Was I always interested in science? Hmm… I don’t think I've ever been asked that question! I guess I must have been, in a funny kind of way. I was three or four when I first saw Star Trek and Lost in Space, and I completely fell in love with those shows. But that didn't translate into a love of studying science in school. However, I did marry a physicist and I remember thinking that his physics major made him a whole lot more interesting of a person. One of our first conversations involved me picking his brain for answers to typical questions like, “What is a black hole?” and “What is a red giant? A white dwarf?” and so on. I’m sure I asked him why the sky is blue at some point, too. ;0)
If I get stuck on a science question, I will noodle around on the Internet for awhile, but generally speaking, I will eventually hit up my husband for a few answers. He helped me figure out some things about Mars’s orbit relative to Earth’s orbit and how to calculate the length of the trips made in my Mars books. Okay, who am I kidding? He calculated the whole thing for me! In the Ripple books, the answers only had to be plausible. In the Mars books, I had to find very precise answers to scientific questions.
Now for a few more generic questions: Do you listen to music while you write? If so, what kind?
I used to whine, “But I can study better with music playing.” It was a lie. A vile lie!
Now, I know many people for whom it is true. And I know many people who write with music playing. But I don’t listen to music while I write. I get too distracted by it. I love music. If it is playing, I will focus on it to the exclusion of writing. But I often find inspiration in a song. Here’s an example: I heard “Drops of Jupiter” by Train playing in a store one day. As the song played, although I couldn't hear all the words, I had this angsty sense of how Pavel felt missing Jessamyn. (Trying not to be spoilery!) Later, when I was writing Pavel scenes, I would often play that song just before I wrote so that I could get myself in that same head-space.
What's your writing desk/space like? Anything you can't write without?
Um, yeah. My desk. It is generally not fit for public consumption. Right now, I have a laptop up on a stack of seven books to keep the monitor high. (I use a separate keyboard.) There are a handful of receipts on my left. There is a bottle signed by John Lasseter (of Pixar/Disney fame.) There are pics of my kids and DH. And me and DH dressed as pirates. There’s a picture I took of the colored granite rocks in Illilouette Creek when I was a teen. (Inspired the scene in Rippler.) There is a Tinkerbell music box and about seven reference books on Mars and two (count them, two) bars of dark chocolate. And, um, about a zillion pieces of paper and envelopes and sticky notes. Everywhere, sticky notes.
As far as the second question goes: apparently I can’t write without a hot cup of tea. I've tried. And epic-failed.
There's one question I'm particularly interested in. In the Rippler series, which fits today's young adult market well, there was some swearing. I mentioned that in my review. (link here) You read and commented on my review personally. In Saving Mars, all swear words are ancient-mythology-based expressions made up by the Mars colonists - there's even a bit that explains how some people were worried about swearing being offensive to others. So my question is twofold: do you personally read and consider your reviews, and do they affect your writing? (To put it a bit more selfishly, did my review play a part in the language factor of Saving Mars? ;] )

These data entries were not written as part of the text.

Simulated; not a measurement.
{"formula": "FePO4", "space_group": "Pnma", "property": "Raman spectrum", "method": {"name": "harmonic modes at Γ, from force constants by displacements in r²SCAN+U, and Raman tensors by perturbation theory in PBEsol, with Placzek's formula for a powder's areas at 532 nm and 300 K, off resonance", "program": "The DFT code, with our own scripts for the modes, their symmetries and their areas", "known_error": "In our tests on 11 magnets with a gap, ten of them with a U, half of 62 measured Raman lines were met within 1.2%, and nine in ten within 3.8%."}, "notes": ["Strongest means of largest area. Widths aren't calculated, and a narrow line may stand taller.", "At third order the DFT code takes a magnet only in a GGA without a U, whose gap is usually far too narrow, and the response may then be several times too large. So the lines' areas, the permittivity and any longitudinal frequency are unsettled, and nothing that rests on them counts as a value.", "Only a few kinds of bond are examined in naming a mode's motion, so it may also stretch others.", "Scattering by magnons is left out.", "The remaining notes are on the crystal's structure and ground state.", "In our tests on oxides, the gap in r²SCAN with a U missed measured ones by 0.5 eV on average, and was about as often too wide as too narrow.", "r²SCAN+U can choose the wrong magnetic order, or give one to a crystal that really has none."], "caution": "Some of these results are doubtful; see the notes after them.", "values": {"lines_allowed_by_symmetry": 36, "strongest_line_cm-1": null, "strongest_line_percent_of_area": null, "strongest_line_efficiency_1e-9_per_cm_per_sr": null, "total_efficiency_1e-9_per_cm_per_sr": null, "lines": [{"frequency_cm-1": 72, "symmetry": "Ag", "area_percent_of_strongest": null, "kinetic_energy_and_motion": "O 42%, Fe 39%, P 19%"}, {"frequency_cm-1": 105, "symmetry": "B3g", "area_percent_of_strongest": null, "kinetic_energy_and_motion": "Fe 62%, O 26%"}, {"frequency_cm-1": 157, "symmetry": "B2g", "area_percent_of_strongest": null, "kinetic_energy_and_motion": "O 40%, Fe 37%, P 23%; shifts PO₄ groups"}, {"frequency_cm-1": 161, "symmetry": "B3g", "area_percent_of_strongest": null, "kinetic_energy_and_motion": "O 93%; turns PO₄ groups"}, {"frequency_cm-1": 162, "symmetry": "B1g", "area_percent_of_strongest": null, "kinetic_energy_and_motion": "O 99%; turns PO₄ groups"}, {"frequency_cm-1": 173, "symmetry": "Ag", "area_percent_of_strongest": null, "kinetic_energy_and_motion": "Fe 59%, O 24%, P 17%"}, {"frequency_cm-1": 178, "symmetry": "B1g", "area_percent_of_strongest": null, "kinetic_energy_and_motion": "Fe 55%, P 24%, O 21%"}, {"frequency_cm-1": 198, "symmetry": "B2g", "area_percent_of_strongest": null, "kinetic_energy_and_motion": "O 45%, Fe 40%, P 15%"}, {"frequency_cm-1": 225, "symmetry": "B3g", "area_percent_of_strongest": null, "kinetic_energy_and_motion": "O 58%, Fe 25%, P 17%"}, {"frequency_cm-1": 236, "symmetry": "B2g", "area_percent_of_strongest": null, "kinetic_energy_and_motion": "O 64%, Fe 28%"}, {"frequency_cm-1": 244, "symmetry": "Ag", "area_percent_of_strongest": null, "kinetic_energy_and_motion": "Fe 49%, O 44%"}, {"frequency_cm-1": 245, "symmetry": "B1g", "area_percent_of_strongest": null, "kinetic_energy_and_motion": "O 71%, Fe 16%"}, {"frequency_cm-1": 303, "symmetry": "Ag", "area_percent_of_strongest": null, "kinetic_energy_and_motion": "O 72%, Fe 21%"}, {"frequency_cm-1": 306, "symmetry": "B3g", "area_percent_of_strongest": null, "kinetic_energy_and_motion": "O 89%"}, {"frequency_cm-1": 313, "symmetry": "B1g", "area_percent_of_strongest": null, "kinetic_energy_and_motion": "O 81%, Fe 19%; turns PO₄ groups"}, {"frequency_cm-1": 334, "symmetry": "Ag", "area_percent_of_strongest": null, "kinetic_energy_and_motion": "O 67%, Fe 17%, P 16%"}, {"frequency_cm-1": 353, "symmetry": "B2g", "area_percent_of_strongest": null, "kinetic_energy_and_motion": "O 41%, Fe 40%, P 19%; shifts PO₄ groups"}, {"frequency_cm-1": 371, "symmetry": "B2g", "area_percent_of_strongest": null, "kinetic_energy_and_motion": "O 52%, Fe 39%"}, {"frequency_cm-1": 394, "symmetry": "B3g", "area_percent_of_strongest": null, "kinetic_energy_and_motion": "O 96%; bends PO₄ groups"}, {"frequency_cm-1": 395, "symmetry": "B1g", "area_percent_of_strongest": null, "kinetic_energy_and_motion": "O 92%; bends PO₄ groups"}, {"frequency_cm-1": 480, "symmetry": "B2g", "area_percent_of_strongest": null, "kinetic_energy_and_motion": "O 97%; bends PO₄ groups"}, {"frequency_cm-1": 486, "symmetry": "Ag", "area_percent_of_strongest": null, "kinetic_energy_and_motion": "O 92%; bends PO₄ groups"}, {"frequency_cm-1": 551, "symmetry": "B1g", "area_percent_of_strongest": null, "kinetic_energy_and_motion": "O 78%, P 19%; bends PO₄ groups"}, {"frequency_cm-1": 557, "symmetry": "B3g", "area_percent_of_strongest": null, "kinetic_energy_and_motion": "O 76%, P 23%; bends PO₄ groups"}, {"frequency_cm-1": 574, "symmetry": "Ag", "area_percent_of_strongest": null, "kinetic_energy_and_motion": "O 66%, P 27%; bends PO₄ groups"}, {"frequency_cm-1": 588, "symmetry": "B2g", "area_percent_of_strongest": null, "kinetic_energy_and_motion": "O 71%, P 21%; bends PO₄ groups"}, {"frequency_cm-1": 642, "symmetry": "Ag", "area_percent_of_strongest": null, "kinetic_energy_and_motion": "O 73%, P 26%; bends PO₄ groups"}, {"frequency_cm-1": 680, "symmetry": "B2g", "area_percent_of_strongest": null, "kinetic_energy_and_motion": "O 71%, P 23%; bends PO₄ groups"}, {"frequency_cm-1": 906, "symmetry": "B3g", "area_percent_of_strongest": null, "kinetic_energy_and_motion": "O 61%, P 39%; stretches P–O antisymmetrically"}, {"frequency_cm-1": 920, "symmetry": "B1g", "area_percent_of_strongest": null, "kinetic_energy_and_motion": "O 58%, P 41%; stretches P–O antisymmetrically"}, {"frequency_cm-1": 950, "symmetry": "Ag", "area_percent_of_strongest": null, "kinetic_energy_and_motion": "O 85%, P 15%; stretches P–O"}, {"frequency_cm-1": 961, "symmetry": "B2g", "area_percent_of_strongest": null, "kinetic_energy_and_motion": "O 86%; stretches P–O"}, {"frequency_cm-1": 1061, "symmetry": "Ag", "area_percent_of_strongest": null, "kinetic_energy_and_motion": "O 74%, P 26%; stretches P–O antisymmetrically"}, {"frequency_cm-1": 1066, "symmetry": "B2g", "area_percent_of_strongest": null, "kinetic_energy_and_motion": "O 70%, P 29%; stretches P–O antisymmetrically"}, {"frequency_cm-1": 1079, "symmetry": "Ag", "area_percent_of_strongest": null, "kinetic_energy_and_motion": "O 61%, P 39%; stretches P–O antisymmetrically"}, {"frequency_cm-1": 1121, "symmetry": "B2g", "area_percent_of_strongest": null, "kinetic_energy_and_motion": "O 63%, P 37%; stretches P–O antisymmetrically"}], "optical_modes_by_where_symmetry_allows_them": {"Raman": "11Ag + 7B1g + 11B2g + 7B3g", "infrared": "10B1u + 6B2u + 10B3u", "neither Raman nor infrared": "7Au"}, "mean_electronic_permittivity_in_PBEsol": null}, "structure": {"cell": {"a": 9.852, "b": 5.815, "c": 4.807}, "sites": [["Fe", "4c", 0.2258, 0.25, 0.0437], ["P", "4c", 0.4055, 0.25, 0.5964], ["O", "4c", 0.0561, 0.25, 0.8407], ["O", "4c", 0.3811, 0.25, 0.2858], ["O", "8d", 0.1692, 0.5452, 0.2435]], "relaxed_in": "r²SCAN+U (U = 2.5 eV on Fe)", "starting_structure": "a measured one from the Crystallography Open Database"}, "ground_state": {"method": "r²SCAN+U", "program": "dft", "energy_above_hull_meV_per_atom": 0, "magnetic_order": "antiferromagnetic"}, "notes_on_the_results": {"notes": ["By the unsettled areas, the line of largest area, at 906 cm⁻¹ and of symmetry B3g, has an efficiency of 2504 × 10⁻⁹ per cm and steradian, and 22% of the area of all the lines. Together, they have 11610 × 10⁻⁹ per cm and steradian.", "The line at 244 cm⁻¹ is 82% as strong as the strongest, so a small error could make them change places.", "In the vibration at 906 cm⁻¹, with the largest move of an atom taken as 0.1 Å, the first-order changes of length include −0.16 to +0.16 Å for P–O (1.51 to 1.57 Å long, and changing most at 1.57) and −0.06 to +0.06 Å for Fe–O (1.92 to 2.14 Å long, and changing most at 2.04).", "For the three strongest lines by the unsettled areas, the sites with at least 15% of the kinetic energy are: O3 (61%) and P (39%) in the B3g line at 906 cm⁻¹; Fe (49%), O2 (26%) and O3 (18%) in the Ag line at 244 cm⁻¹; Fe (62%) and O3 (21%) in the B3g line at 105 cm⁻¹. An element's sites are numbered in the structure's order.", "With a least direct gap of only 0.90 eV in PBEsol, the Raman strengths are rough, and in our test a gap of 1.2 eV gave ZnO the wrong strongest line. They grow fast as a gap narrows, so any error in the gap shows in them, and a laser of 2.33 eV that is near the real gap, or above it, gives other strengths, by resonance.", "A separate calculation of its harmonic spectrum, by frozen waves, found no imaginary mode at its own wavevectors."]}, "run_times": {"this_property": ["r²SCAN+U finite-difference Γ-point phonons with their ground state (24 atoms, 60 k-points, spin-polarised): 14 min on 16 vCPUs (AMD EPYC).", "PBEsol single point (24 atoms, 36 k-points, spin-polarised): 15 s on 4 vCPUs (Intel Xeon).", "PBEsol single point (24 atoms, 144 k-points, spin-polarised): 20 s on 16 vCPUs (AMD EPYC).", "PBEsol DFPT Raman tensors and χ⁽²⁾ with their ground state (24 atoms, 60 k-points, 144-point k-mesh for the field's response in a reduced basis, spin-polarised): 25 min on 16 vCPUs (Intel Xeon).", "PBEsol single point with band energies, 2 runs (24 atoms, 144 k-points, spin-polarised): 32 s (bands at 26 k-points) and 40 s (bands at 120 k-points) on 16 vCPUs.", "Together these used 11 vCPU-hours."]}}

0.8183], ["O", 0.6173, 0.6311, 0.9841], ["O", 0.3756, 0.1079, 0.7722], ["Al", 0.5134, 0.6651, 0.6321], ["O", 0.8314, 0.0049, 0.8014], ["O", 0.7059, 0.2343, 0.9013], ["O", 0.3859, 0.6083, 0.5859], ["O", 0.0456, 0.4751, 0.6769], ["O", 0.8545, 0.4607, 0.5755], ["O", 0.2714, 0.0268, 0.7015], ["O", 0.357, 0.3221, 0.8964], ["O", 0.639, 0.172, 0.6568], ["O", 0.3344, 0.2538, 0.4881], ["O", 0.1707, 0.4623, 0.9543], ["Al", 0.8079, 0.1074, 0.572], ["Al", 0.7459, 0.0604, 0.6697], ["Al", 0.812, 0.5146, 0.9105], ["B", 0.1957, 0.6225, 0.7665], ["Al", 0.1753, 0.8345, 0.834], ["O", 0.7396, 0.7539, 0.7374], ["O", 0.3304, 0.7636, 0.4822], ["O", 0.2068, 0.5918, 0.8936], ["O", 0.7173, 0.277, 0.8214], ["Al", 0.5581, 0.1048, 0.5335], ["O", 0.2551, 0.4666, 0.6234], ["Al", 0.4253, 0.9517, 0.7604], ["O", 0.7809, 0.7656, 0.5875], ["O", 0.9232, 0.1237, 0.8865], ["Al", 0.9227, 0.4319, 0.6355]]}, "definitions": "The barrier for holes is the channel's valence edge less the insulator's, and that for electrons is the insulator's conduction edge less the channel's. By our own rule, the glass's valence edge passes over one filled level for every 20 anions, which in oxides usually puts it 0.2 to 0.7 eV under the highest, and with nitrogen can put it further. Its conduction edge passes over up to as many empty levels that are spread over fewer than ten atoms.", "run_times": ["r²SCAN and HSE06 on the channel's crystal in our DFT code (8 atoms): 26 s on 16 vCPUs (Intel Xeon).", "melt, quench and vibrations of the glass with PET-MAD, 6 runs (125 atoms): 1,231 to 2,042 s each on 4 vCPUs (AMD EPYC, Intel Xeon).", "r²SCAN relaxation of the glass in our DFT code, 6 runs (125 atoms): 107 to 1,003 s each on 16 vCPUs (AMD EPYC, Intel Xeon).", "levels of the glass in our DFT code, once with HSE06 and twice with dielectric-dependent PBE0, 6 runs (125 atoms): 132 to 288 s each on 16 vCPUs (AMD EPYC, Intel Xeon).", "melt and quench of the insulator on the channel with PET-MAD, 10 runs (239 atoms): 519 to 1,408 s each on 16 vCPUs (AMD EPYC, Intel Xeon).", "r²SCAN relaxation of the stack in our DFT code, 10 runs (239 atoms): 69 to 215 s each on 16 vCPUs (AMD EPYC, Intel Xeon)."]}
18.28; H161 7.83 7.70 16.38; H162 11.33 8.95 17.94; H163 13.00 7.30 17.37"}, "run_times": ["relaxations with the learned potential PET-MAD and D3(BJ) (158 atoms): 25 s on 8 vCPUs (Intel Xeon).", "r²SCAN+rVV10 relaxation in our DFT code, with the learned potential PET-MAD choosing the steps, 6 runs (158 to 163 atoms): 40 to 163 s each on 16 vCPUs (AMD EPYC).", "r²SCAN+rVV10 single point in our DFT code, with a search for lower electronic states, 9 runs (158 to 163 atoms): 86 to 179 s each on 16 vCPUs (AMD EPYC, Intel Xeon).", "search for the step's paths with the learned potential PET-MAD and D3(BJ) (163 atoms): 4,785 s on 16 vCPUs (AMD EPYC).", "r²SCAN+rVV10 relaxation of a molecule in our DFT code, with the learned potential PET-MAD choosing the steps (5 atoms): 15 s on 8 vCPUs (AMD EPYC).", "r²SCAN+rVV10 single point of a molecule in our DFT code, with a search for lower electronic states (5 atoms): 17 s on 8 vCPUs (AMD EPYC).", "r²SCAN+rVV10 search for saddles and their ends in our DFT code, with the learned potential PET-MAD choosing the steps (163 atoms): 909 s on 16 vCPUs (AMD EPYC).", "rev-vdW-DF2 single point of a molecule in our DFT code, with a search for lower electronic states (5 atoms): 19 s on 8 vCPUs (AMD EPYC).", "RPBE single point of a molecule in our DFT code, with a search for lower electronic states (5 atoms): 10 s on 8 vCPUs (AMD EPYC).", "HSE06-D3(BJ) single point of a molecule in our DFT code, with a search for lower electronic states (5 atoms): 18 s on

Okay, so first question first: do I read and consider all my reviews? I sure try to. Readers teach me a lot! And as far as the language factor in my writing…our conversation influenced me in that it made me more aware that for some readers, having any swearing in print is offensive with a capital “O.”
For me, swearing is a part of language which can be used with the intent to offend OR used unwittingly OR used with the intent to express deep emotional anguish. Personally, I try to avoid the first use whenever possible. I sometimes swear for the second reason—unwittingly. And I am sympathetic to the human need to use words to express deep emotion. And that is when (as a person and as a writer) I use the sort of language you pointed out as offensive. So, I guess I would say that due to our conversation, I am now more aware of the potential for offending others, which I was not very aware of previously. But I feel a responsibility as an artist to create characters that reflect truth and reality. Hence, sometimes they will swear.
Saving Mars is set a few centuries in the future. Words change over time. I knew that, realistically, there would be a culture of swearing that would have grown up around a military/frontier environment like Mars Colonial. For me, it is a far more interesting choice to have that swearing be unique and to owe its origin to the nature of the world I was building: Marsians cannot afford to offend one another! Also, I like interesting words. So that is why I invented the Marsian way of swearing. As for the swearing done on the Terran world, I just asked myself what etymological transitions might occur over the course of 300 to 400 years and came up with Pavel’s go-to expression of distress using a word with a long history in Old and Middle English and Germanic tongues. (Hint: it did not start life as an offensive word, and it is on its way to being non-offensive again, given another hundred years or maybe less.)
I hope that gives you some sort of answer!
Thanks so much for having me visit, Emily!